Wednesday, May 22, 2013
Tittibhasana
One of my beloved teachers gave me the Tittibhasana series about two years ago.
I remember the heavy difficulty of these poses: the pain in the inner thighs and groin, the lack of access to the low belly, the sound of the noise in my mind as I reached to bind without success. I jokingly told my teacher that it was "sooooo hard." And he responded, with some humor, that I was "in the gauntlet" of the series now. I used a mat towel to bind as I moved through through these poses day after day. I dreaded them as my breath sped up in the panic of what seemed like too much. The weightlessness of Pincha Mayurasana was a great relief after 10 steps up and back, after the intense squeeze of Tittibhasana C.
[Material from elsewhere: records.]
DFT results

HSE run on Li₂Sr₂Ca₂Ge₂Te₄Se₃ in Cm, No. 8 finished: theoretical least direct gap = 1.70 eV, theoretical band gap with spin-orbit coupling = 1.58 eV
HSE run on Mg₂AlSbN₄ in Pmn2₁, No. 31 finished: theoretical least direct gap = 3.10 eV, theoretical band gap with spin-orbit coupling = 3.09 eV
HSE run on Ce₃Be₃Al₂O₁₂ in Ia3̄d, No. 230 finished: theoretical least direct gap = 3.30 eV
HSE run on Ag2TaNbO6 in R3 finished: theoretical least direct gap = 3.39 eV
HSE run on Bi2SiTeO8 in P-1 finished: theoretical least direct gap = 4.16 eV
HSE run on Hg₂GeTe₄ in I4̄, No. 82 finished: theoretical least direct gap = 0.79 eV [measured: band gap 0.4 eV (polycrystal, Goldsmid-Sharp estimate from the measured Seebeck maximum)]
r2SCAN+rVV10 run on Cd₄Mn₅Te₉ in I4̄m2, No. 119 finished: theoretical least direct gap = 1.85 eV
HSE run on K2(CO2)(C2O4) in C2/c finished: theoretical least direct gap = 5.46 eV, density = 1.70 g/cm³, energy above competing phases = 66 meV/atom
HSE run on Tl₂SrF₄ in I4/mmm, No. 139 finished: theoretical least direct gap = 4.77 eV
HSE run on AgMg₂ScS₄ in I4/mmm, No. 139 finished: theoretical least direct gap = 2.16 eV
HSE run on B₂O₃-I finished: theoretical least direct gap = 8.71 eV
HSE run on Th3PoO8 in R-3m finished: theoretical least direct gap = 4.94 eV, density = 10.08 g/cm³, energy above competing phases = 32 meV/atom
HSE run on BaAs in P6̄2m, No. 189 finished: theoretical least direct gap = 1.10 eV
HSE run on Bi3Al5O12 in Ia-3d finished: theoretical least direct gap = 4.59 eV
r2SCANh run on K₂W₂O₇ in P2₁/c, No. 14 finished: theoretical least direct gap = 4.31 eV, theoretical band gap with spin-orbit coupling = 3.67 eV, density = 5.81 g/cm³, energy above competing phases = -21 meV/atom
rev-vdW-DF2 run on In₂Sb₂B₃N₃Te₆ in P3, No. 143 finished: theoretical least direct gap = 0.58 eV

DFT results

crystal  symmetry  method  remark  net spin moment [μ_B/atom]
ordered Ba0.5Sr0.5HfN2  Cmc2_1  r²SCAN  -  0.00
Ta2VN5  C2/m  r²SCAN  the magnetic order is undecided  0.04
Sc2CO  P6_3mc  r²SCAN  -  0.00
Nb2V3Sb4  C2/m  r²SCAN  -  0.00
Computed values

With r2SCAN, we obtain for a (001) slab of Mn4Pd3Zn (#47) a surface energy of 1.5 J/m2. Calculations on a (11-21) slab of ScNb3B8 (#191) with r2SCAN yield a surface energy of 2.5 J/m2.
{"formula": "the reaction AlCl* → Al* + Cl* on Rh(211)", "xc": "harmonic transition-state theory on r2SCAN+rVV10//rev-vdW-DF2", "remark": "the same calculation in rev-vdW-DF2 missed its lab check on barriers; the slab's lower magnetic state isn't used", "log10 of the forward rate constant in s⁻¹ (200 °C)": 7.3, "log10 of the forward rate constant in s⁻¹ (300 °C)": 8.1, "log10 of the forward rate constant in s⁻¹ (400 °C)": 8.7, "log10 of the backward rate constant in s⁻¹ (300 °C, per site at unit coverages)": 8.1, "log10 of the reaction probability per collision from the gas (300 °C)": 0.0}
{"formula": "MoO2Cl2* → MoO2Cl* + Cl* on Mo(110) precovered with 8.0 Cl/nm²", "case": "surface cell area 1.12 nm²", "xc": "harmonic transition-state theory on optB88-vdW//rev-vdW-DF2", "remark": "the same calculation in rev-vdW-DF2 missed its lab check on clean surfaces' barriers; the layer rearranges into a higher form than its reference, and a lower one may exist; may be too fast, as any rise to the separated fragments isn't counted", "log10 of the forward rate constant in s⁻¹ (200 °C)": 7.9, "log10 of the forward rate constant in s⁻¹ (300 °C)": 8.7, "log10 of the forward rate constant in s⁻¹ (400 °C)": 9.3, "log10 of the reaction probability per collision from the gas (300 °C, if the layer doesn't block it)": 0.0}
{"formula": "reaction Ru(Me-amd)2(CO)2* + H* → Ru(Me-amd)(CO)2* + HMe-amd* on Ru(0001)", "case": "HMe-amd: N,N'-dimethylacetamidine, Me-amd: N,N'-dimethylacetamidinate", "xc": "harmonic transition-state theory on r2SCAN+rVV10//rev-vdW-DF2", "remark": "the same calculation in rev-vdW-DF2 missed its lab check on barriers; the saddle is only one stage's, and another may be higher; DFT didn't follow the whole path", "log10 of the forward rate constant in s⁻¹ (200 °C, per site at unit coverages)": 5.3, "log10 of the forward rate constant in s⁻¹ (300 °C, per site at unit coverages)": 6.8, "log10 of the forward rate constant in s⁻¹ (400 °C, per site at unit coverages)": 7.9, "log10 of the backward rate constant in s⁻¹ (300 °C, per site at unit coverages)": -3.0}
{"formula": "SiH* → H* + Si* on Ir(211)", "xc": "harmonic transition-state theory on r2SCAN+rVV10//rev-vdW-DF2", "remark": "the same calculation in rev-vdW-DF2 missed its lab check on barriers", "log10 of the forward rate constant in s⁻¹ (200 °C)": 10.4, "log10 of the forward rate constant in s⁻¹ (300 °C)": 10.8, "log10 of the forward rate constant in s⁻¹ (400 °C)": 11.2, "log10 of the backward rate constant in s⁻¹ (300 °C, per site at unit coverages)": 7.3}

Computed values

compound; system; theory; remark; result
adsorbed CH₃C(C)CH₂ on Al/Ni-terminated NiAl(110); -; optB88-vdW//rev-vdW-DF2; the same calculation in rev-vdW-DF2 missed its lab check; formation energy (against CH4(g) and H2(g)) 4.35 eV
cyclo[CH(Si)CHCHCHCH] adsorbed on Co/Si-terminated CoSi2(110); -; RPBE//rev-vdW-DF2; the same calculation in rev-vdW-DF2 missed its lab check; formation energy (against SiH4(g), CH4(g) and H2(g)) 6.16 eV
adsorbed SiICH₃ on Si-terminated tetragonal MoSi₂(112); -; r²SCAN+rVV10//rev-vdW-DF2; the same calculation in rev-vdW-DF2 missed its lab check; formation energy (against CH4(g), SiH4(g), HI(g) and H2(g)) -1.50 eV
F on O's site in amorphous In-Ga-Zn oxide (In:Ga:Zn = 1:3:2); at an O site originally bonded to Ga at 1.84 Å, Zn at 1.89 Å, In at 2.16 Å, Fermi level at the conduction band minimum, against ½F2 and ½O2; HSE; "a learned potential made the glass; not checked against measurements; one site in one model; may include the glass's own relaxation"; formation energy (charge +1) -0.59 eV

In order to bring more focus to conceiving our second child, I stopped doing Tittibhasana to free the low belly.
Since having my baby boy, my current teacher has been giving me poses back, one by one. Last week: Tittibhasana, after many, many months. And there it is now, waiting for me: the bind. Fingers find one another, a closed circuit of energy. A giant hug of this little body that has become so greatly swollen in pregnancy and birthed two babies. The breath is measured and strong as the spine reaches down and around, and the gaze follows to the nose as the body lifts low belly and rounds around. Tittibhasana: a little bird, a firefly. Some delicacy in the name of the pose, but the path laid before it reveals a power in the womb that has fiercely and devotedly brought my children into the world and left behind it a sweet lightness. And now to find the bind in this pose: a reverent embrace. The walk, a nimble series of steps, with breath. The closing fold of Tittibhasana C an honoring: of them, of the power of the body, of the humility of our Knowing and unknowing.